Closed jmdacruz closed 8 years ago

jmdacruz commented 8 years ago

I'm not sure if this is really an issue, but more of a general question and may be it's related to missing documentation.

I have a plugin that validates JWT tokens against an external service (an RFC 7662 token introspection endpoint), and passes certain parameters to the upstream service, such as attributes on the JWT. Because of the nature of our application, we can't have consumers pre-provisioned, and these type of tokens play nicely with that model since you basically get a "Consumer Custom ID" out of the token itself that the upstream service can use.

The plugin is smart enough to check whether a Consumer exists for the token (it looks up the database matching "Custom ID" to the value coming on the token), and if one exists then the "X-Consumer-ID" header is set. Else, only the "X-Consumer-Custom-ID" header is set with the value from the token.

I started to wonder about integration with other plugins, such as Rate Limiting. I see that many of these plugins rely on ngx.ctx.authenticated_credential being set, in most cases more specifically ngx.ctx.authenticated_credential.id. From what I can gather from the code itself (looking at this: https://github.com/Mashape/kong/blob/0.8.1/kong/plugins/rate-limiting/handler.lua), I could in theory just set ngx.ctx.authenticated_credential.id to whatever I want and the plugin may just work (to avoid the plugin relying on ngx.var.remote_addr and being more accurate)

Now, I understand that ngx.ctx.authenticated_credential may have some other properties, such as ngx.ctx.authenticated_credential.consumer_id. As I explained below, in most cases I won't have that value available in my plugin and I won't be able to set it in the context.
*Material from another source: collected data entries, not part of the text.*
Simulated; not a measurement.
{"formula": "Ca3Ta3VN8", "space_group": "R-3m", "property": "electric field gradients and quadrupole couplings", "method": {"name": "r²SCAN", "program": "dft", "known_error": "In our tests on 74 crystals, none a known magnet or with a U, 83 quadrupole couplings lay typically 10% from the measured ones, but small ones can be far off, and in four salts with nearly degenerate d orbitals Fe's Mössbauer splittings were mostly 1.6 to 3 times too large."}, "notes": ["The gradients are for atoms at rest. Vzz is the tensor's principal value of largest size. A coupling is the size of eQVzz/h, for the isotope's tabulated quadrupole moment Q (Stone, IAEA, INDC(NDS)-0833, 2021). A site's number counts its element's sites in the structure's order.", "Spin–orbit coupling is left out, which can move the gradients at and beside Ta. In our tests it moved some heavy elements' by next to nothing, and Bi's in Bi₂Se₃ by over half.", "The remaining notes are on the crystal's structure and ground state.", "r²SCAN can give a metal moments that are too large, or that the real one lacks, and can choose the wrong order."], "caution": "Some of these results are doubtful; see the notes after them.", "structure": {"cell": {"a": 6.206, "c": 16.7}, "sites": [["Ca", "9d", 0.5, 0, 0.5], ["Ta", "9e", 0.5, 0, 0], ["V", "3a", 0, 0, 0], ["N", "6c", 0, 0, 0.2622], ["N", "18h", 0.166, 0.834, 0.0656]], "relaxed_in": "r²SCAN", "starting_structure": "a calculated one from the Alexandria database"}, "values": {"sites": {"Ca": {"Vzz_1e21_V_per_m2": -3.53, "asymmetry": 0.21, "isotope": "43Ca", "quadrupole_coupling_size_MHz": 3.49, "highest_NQR_line_MHz": 0.744}, "Ta": {"Vzz_1e21_V_per_m2": 11.9, "asymmetry": 0.41, "isotope": "181Ta", "quadrupole_coupling_size_MHz": 914, "highest_NQR_line_MHz": 192}, "V": {"Vzz_1e21_V_per_m2": -5.75, "asymmetry": 0.46, "Vzz_axis": "at 65° to its shortest bond (to N)", "isotope": "51V", "quadrupole_coupling_size_MHz": 7.23, "highest_NQR_line_MHz": 1.52}, "N1": {"Vzz_1e21_V_per_m2": -0.28, "asymmetry": 0.89, "isotope": "14N", "quadrupole_coupling_size_MHz": 0.139, "highest_NQR_line_MHz": 0.135}, "N2": {"Vzz_1e21_V_per_m2": 0.93, "asymmetry": 0.34, "isotope": "14N", "quadrupole_coupling_size_MHz": 0.461, "highest_NQR_line_MHz": 0.385}}}, "ground_state": {"method": "r²SCAN", "program": "dft", "energy_above_hull_meV_per_atom": 81, "magnetic_order": "ferromagnetic", "kind_of_order_is_decided_in_this_method": false}, "notes_on_the_results": {"notes": ["At V, a coarser mesh of k-points changes the gradient by 5%.", "By Löwdin's projections, V's d orbitals hold 3.45 electrons, and dxy + dx²−y² − (dxz + dyz)/2 − dz² is −0.40, with z along the axis of Vzz. These counts move charge from anions to cations, so they compare only between sites with like neighbours, and to about 0.03 electron. A positive imbalance makes Vzz more positive, but uneven p orbitals, which aren't counted, often outweigh it.", "At Ca, Ta, N1 and N2, a coarser mesh of k-points may change the gradient by up to a quarter, or by 0.04 × 10²¹ V/m² where it is small.", "The gradients are those of the magnetic state, whose order, uneven filling of the orbitals or slight distortion can give a site a gradient or an asymmetry that the structure's symmetry forbids. Where it makes a site's atoms differ, the largest is given. Vzz runs from +10.9 to +11.9 at Ta and from +0.50 to +0.93 at N2. An NQR line leaves out the hyperfine field of that order, which would split it.", "Where the asymmetry is near 1, Vzz's sign and axis say little.", "The remaining notes are on the crystal's structure and ground state.", "The magnetic order is undecided, since the lowest states are too close to rank with confidence.", "A distortion to a lower symmetry shifts atoms by up to 0.02 Å, which is averaged out in the structure that is given.", "Without a U, r²SCAN may turn an insulating nitride with moments into a metal: in our tests HSE06 opened a gap of over 0.3 eV in 12 of 40 such metals."]}, "run_times": {"this_property": ["r²SCAN single point with electric field gradients, 2 runs (15 atoms, spin-polarised): 73 s (8×8×8 k-mesh) and 2.1 min (980 k-points) on 16 vCPUs.", "r²SCAN single point (15 atoms, 8×8×8 k-mesh, spin-polarised): 80 s on 16 vCPUs (AMD EPYC).", "Together these used 75 vCPU-minutes."]}}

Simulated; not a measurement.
{"formula": "Mo5Si3", "space_group": "I4/mcm", "property": "dilute substitutional solute", "of": {"solute": "Nb"}, "method": {"name": "r²SCAN supercell, relaxed in a fixed cell and corrected for its strain", "program": "dft", "known_error": "In pure non-magnetic metals, plain r²SCAN missed 22 measured heats of solution by 0.13 eV on average and up to 0.5, 32 changes of volume by 0.6 Å³ and up to 3.8, with transition metals' the worst, and 18 bindings with a vacancy by 0.07 eV and up to 0.2, and all three heats at saturation were 0.3 to 0.7 eV too high; no compound was checked."}, "notes": ["One atom of Nb took the place of one of Mo or Si in a supercell of 48 atoms that repeats every 9.6 Å, and the atoms were relaxed in the fixed cell. Each of four unlike sites was calculated.", "No site between the atoms was calculated. Each relaxation kept its starting symmetry, so a lower form with less would have been missed. Zero-point motion and the entropy of vibrations are left out.", "An element's sites are numbered in the order in which the structure lists them."], "structure": {"cell": {"a": 9.64, "c": 4.895}, "sites": [["Mo", "4b", 0, 0.5, 0.25], ["Mo", "16k", 0.0768, 0.2239, 0], ["Si", "4a", 0, 0, 0.25], ["Si", "8h", 0.1672, 0.6672, 0]], "relaxed_in": "r²SCAN", "starting_structure": "a measured one from the Crystallography Open Database"}, "values": {"replaces": "Mo", "site": ["Mo", "16k", 0.0768, 0.2239, 0], "heat_of_solution_from_its_element_eV": -0.9, "chemical_potential_of_the_replaced_atom_for_that_heat_from_its_element_eV": -0.31, "heat_of_solution_at_saturation_eV": 0.0, "change_of_volume_Å3_per_solute_atom": 2.6}, "ground_state": {"method": "r²SCAN", "program": "dft", "energy_above_hull_meV_per_atom": 0, "magnetic_order": "none"}, "notes_on_the_results": {"notes": ["Its heat of solution on Mo2 is −0.90 eV, counted from bcc Nb (space group Im-3m), so dissolving it gives off heat. That is for the growth of the host that favours the solute most, with a chemical potential, counted from the element at 0 K, of −0.31 eV for Mo, in equilibrium with solid MoSi₂ from the Materials Project. It would be −0.58 eV on Mo1, 1.34 eV on Si2 and 2.62 eV on Si1, in the growth that favours each. So those differences aren't site preferences. In a growth in which the host is poorest in Mo, the Nb prefers the site of Mo2 to that of Si2 by 2.43 eV. In a growth in which the host is poorest in Si, the Nb prefers the site of Mo2 to that of Si2 by 2.12 eV. At saturation the heat on Mo2 is 0.00 eV, with chemical potentials, counted from the elements at 0 K, of −0.90 eV for Nb and −0.31 eV for Mo, in equilibrium with solid MoSi₂ from the Materials Project and solid NbMoSi from OQMD. That heat depends on how stable solid NbMoSi really is, for which only a predicted structure was used. With little or no cost even then, it may dissolve far beyond the dilute limit, or form a compound that isn't listed.", "Relaxing moves the nearest atoms: 6 Si by 0.03 Å outwards on average; 5 Mo by 0.01 Å outwards on average. By the cell's stress and the host's bulk modulus, each atom of Nb would swell the crystal by 2.6 Å³, or 19% of a mean atom's volume. The Nb has next to no moment."]}, "run_times": {"this_property": ["Choice of a supercell: 2 s on 16 vCPUs (AMD EPYC).", "r²SCAN single point, 11 runs: from 32 s (48 atoms, 3×3×3 k-mesh, spin-polarised) to 2.3 min (48 atoms, 200 k-points) on 16 vCPUs (AMD EPYC), summing to 11 min.", "r²SCAN relaxation in a fixed cell, 8 runs (48 atoms, 3×3×3 k-mesh): from 22 s (4 steps) to 40 s (6 steps) on 16 vCPUs (AMD EPYC), summing to 4.0 min.", "Together these used 4.1 vCPU-hours.", "Its runs, timed or not, include those on the perfect crystal, but not any shared ones behind its elements' energies and its competing phases."]}}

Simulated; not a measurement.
{"formula": "Ta2Pt9Ag", "space_group": "P4/mmm", "property": "plasma frequency and Fermi velocity", "method": {"name": "r²SCAN", "program": "The DFT code and BoltzTraP2 26.3.1", "known_error": "In our tests on 28 metals, its plasma frequencies missed the measured ones by 13% in the median and were mostly too high, most of all in the magnets Fe and FeSn, at 1.7 and 2.6 times the measured."}, "notes": ["BoltzTraP2 interpolated the bands from 288 irreducible k-points. The sums over the Fermi surface are at 300 K, without spin–orbit coupling. The plasma frequency is Drude's, unscreened. All electrons are taken to have one mean free path λ, which isn't calculated. Correlations that make electrons heavier are left out."], "structure": {"cell": {"a": 3.984, "c": 11.829}, "sites": [["Ta", "2g", 0, 0, 0.3252], ["Pt", "1c", 0.5, 0.5, 0], ["Pt", "2e", 0, 0.5, 0.5], ["Pt", "2h", 0.5, 0.5, 0.3374], ["Pt", "4i", 0, 0.5, 0.1742], ["Ag", "1a", 0, 0, 0]], "relaxed_in": "r²SCAN", "starting_structure": "a calculated one from the Alexandria database"}, "values": {"plasma_frequency_eV": 3.07, "rms_fermi_velocity_1e5_m_per_s": 3.66, "resistivity_times_mean_free_path_1e-16_ohm_m2": 21.3, "lowest_plasma_frequency_eV": 2.58, "highest_plasma_frequency_eV": 3.29, "resistivity_times_mean_free_path_along_best_axis_1e-16_ohm_m2": 19.3, "resistivity_times_mean_free_path_along_worst_axis_1e-16_ohm_m2": 26.6}, "ground_state": {"method": "r²SCAN", "program": "dft", "energy_above_hull_meV_per_atom": 0, "magnetic_order": "none"}, "notes_on_the_results": {"notes": ["The plasma frequency is 3.29 eV in the ab plane and 2.58 along c, with a root mean square of 3.07. On their own k-mesh, these sums have 0.42 states per eV and atom at the Fermi level.", "The resistivity times λ is 19.3 × 10⁻¹⁶ Ω m² in the ab plane and 26.6 along c, with a harmonic mean of 21.3."]}, "run_times": {"this_property": ["r²SCAN single point with band energies (12 atoms, 256 k-points, bands at 50 k-points): 21 s on 4 vCPUs (AMD EPYC).", "r²SCAN single point with band energies, 4 runs (12 atoms, 256 k-points): from 13 s (bands at 126 k-points) to 25 s (bands at 320 k-points) on 16 vCPUs (AMD EPYC), summing to 77 s.", "BoltzTraP2, band interpolation and Boltzmann transport, 3 runs (12 atoms, 9 bands): from 4 s (50 irreducible k-points) to 5 s (288 irreducible k-points) on 4 vCPUs (AMD EPYC), summing to 13 s.", "Together these used 23 vCPU-minutes."]}}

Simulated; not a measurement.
{"formula": "NiZr4(PO4)6", "space_group": "Pc", "property": "magnetic ground state among collinear orders", "method": {"name": "r²SCAN+U (U = 2.4 eV on Ni)", "program": "dft", "known_error": "On oxides and halides with a U in our tests, it told rightly whether a magnet has a net moment or is an antiferromagnet in 158 of 184, missed measured ordered moments by 0.3 μB on average, and gave an order to 10 of 11 that really have none. Its competing phases and elements may have used any of our builds. Put on one zero, their energies agreed within 0.13 meV per atom in nine of ten, but about one magnetic run in fifty ended in another state."}, "notes": ["The moments are spins alone, and a site's is that within a sphere whose radius is about 0.4 of its atom's shortest bond.", "A label such as O21 counts that element's sites, in the structure's order.", "This is the lowest state found from 11 collinear starts.", "In our tests on oxides of divalent Mn or Ni, the gap in r²SCAN with a U was mostly too narrow, by up to 1.8 eV."], "caution": "Some of these results are doubtful; see the notes after them.", "structure": {"cell": {"a": 8.905, "b": 8.951, "c": 15.255, "beta": 125.29}, "sites": [["Ni", "2a", 0.0122, 0.0452, 0.0106], ["Zr", "2a", 0.0957, 0.305, 0.5601], ["Zr", "2a", 0.3253, 0.2686, 0.2985], ["Zr", "2a", 0.5824, 0.2227, 0.0582], ["Zr", "2a", 0.8135, 0.223, 0.7816], ["P", "2a", 0.2045, 0.3705, 0.8196], ["P", "2a", 0.4153, -0.0005, 0.1683], ["P", "2a", 0.4954, 0.5003, 0.1848], ["P", "2a", 0.7134, 0.1271, 0.5282], ["P", "2a", 0.9248, 0.3353, 0.0361], ["P", "2a", 0.9858, 0.1421, 0.3251], ["O", "2a", 0.011, 0.2578, 0.4066], ["O", "2a", 0.052, 0.3316, 0.8339], ["O", "2a", 0.0918, 0.2501, 0.1298], ["O", "2a", 0.1438, 0.3214, 0.707], ["O", "2a", 0.156, 0.142, 0.3234], ["O", "2a", 0.2267, 0.0853, 0.6025], ["O", "2a", 0.2349, 0.4599, 0.3297], ["O", "2a", 0.3422, 0.3866, 0.6118], ["O", "2a", 0.3788, 0.286, 0.904], ["O", "2a", 0.417, 0.0959, 0.2509], ["O", "2a", 0.4198, 0.0921, 0.0859], ["O", "2a", 0.449, 0.416, 0.2529], ["O", "2a", 0.5137, 0.3959, 0.1131], ["O", "2a", 0.5621, 0.2354, 0.449], ["O", "2a", 0.5716, 0.1122, 0.7248], ["O", "2a", 0.6465, 0.0335, 0.0062], ["O", "2a", 0.6775, 0.4153, 0.7562], ["O", "2a", 0.7689, 0.3486, 0.0483], ["O", "2a", 0.782, 0.1757, 0.642], ["O", "2a", 0.8102, 0.1696, 0.2147], ["O", "2a", 0.8785, 0.135, 0.5187], ["O", "2a", 0.869, 0.2299, 0.9397], ["O", "2a", 0.9745, 0.5103, 0.5181], ["O", "2a", 0.9671, 0.0145, 0.8652]], "relaxed_in": "r²SCAN+U (U = 2.4 eV on Ni)", "starting_structure": "a calculated one from the Materials Project"}, "values": {"magnetic_order": "ferromagnetic", "kind_of_order_is_decided_in_this_method": false, "net_moment_μB_per_formula_unit": 2.0, "magnetisation_T": 0.047, "site_moments_μB": {"Ni": 1.69, "O21": 0.03, "O24": 0.04}}, "ground_state": {"method": "r²SCAN+U", "program": "dft", "energy_above_hull_meV_per_atom": 7}, "notes_on_the_results": {"notes": ["The crystal's relaxation moved far from the starting structure.", "The magnetic order is undecided, since the lowest states are too close to rank with confidence. One of them has opposed spins and no net moment, and the values are for another. The spins lie 7.7 Å or more apart and hardly couple, so they would be paramagnetic at all but the lowest temperatures."]}}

So, I think the general requests/issues here are:

I think the first bullet on the list above is they key, so that developers building authentication plugins clearly understand the rules of engagement. Maybe having a core function for the plugins to populate the context uniformly would help, so that the semantics are encoded there instead of every plugin relying on looking at other plugins' code.

subnetmarco commented 8 years ago

Is there documentation on the semantics of ngx.ctx.authenticated_credential.* and how the upstream plugins rely on the values there? What are the general rules on what to store there?

Unfortunately this is not documented. ngx.ctx.authenticated_credential is usually a table that has the following properties:

ngx.ctx.authenticated_credential = {
  id = "something",
  consumer_id = "something"
}

How do ngx.ctx.authenticated_credential.consumer_id and ngx.ctx.authenticated_credential.id relate to each other?

ngx.ctx.authenticated_credential.id is the ID of the actual credential entity on the database, while ngx.ctx.authenticated_credential.consumer_id is the consumer whose the credential belongs to.

Can plugins that rely on some sort of customer ID survive with ngx.ctx.authenticated_credential.id or ngx.ctx.authenticated_credential.consumer_id not being an actual "Consumer ID" on the database?

I believe so.

The internal API is subject to change and we hope to freeze and document it in a 1.0 release, this is mainly the reason why things are a little bit vague right now. We are basically waiting for 1.0.

jmdacruz commented 8 years ago

Thanks for the clarification, @thefosk. I think that leaving it open for these type of applications where consumers do not necessarily have an entity on the database makes a lot of sense. In some cases, certain plugins will work with this model (rate limiting being a clear example), but some other plugins might not (plugins that need to attach information to consumers beforehand). Plugins such as mine should be smart enough to try and look up a consumer on the database, and fall back to a entity-less consumer if none exists.

This means that the documentation for this situation it's just a set of "best practices" for plugin developers (which you inadvertently, or not, applied when developing the rate limiting plugin), e.g., treat IDs as opaque identifiers when possible, do not loop up an identifier on the database if not needed, etc.

thibaultcha commented 8 years ago

Closing this question, we keep those things in mind in our roadmap.

mecampbellsoup commented 3 years ago

The plugin is smart enough to check whether a Consumer exists for the token (it looks up the database matching "Custom ID" to the value coming on the token)

Hi @jmdacruz , how did you do this part? I can't see how to connect to my Postgres DB and e.g. lookup a user or a session/permissions. Did you write a custom Kong plugin?

jmdacruz commented 3 years ago

@mecampbellsoup At the time (this was version 0.8.3 of Kong, if my memory serves me well), this was a custom plugin that would check against the Kong DB to try and get any available information for the consumer. The code for looking up the consumer data was something like this: https://github.com/Kong/kong/blob/0.8.3/kong/plugins/basic-auth/access.lua#L108. This was an optional step meant to provide extra info for the consumer (if present). Also note this was pre-PDK days, so you'll need to check the latest and greatest PDK.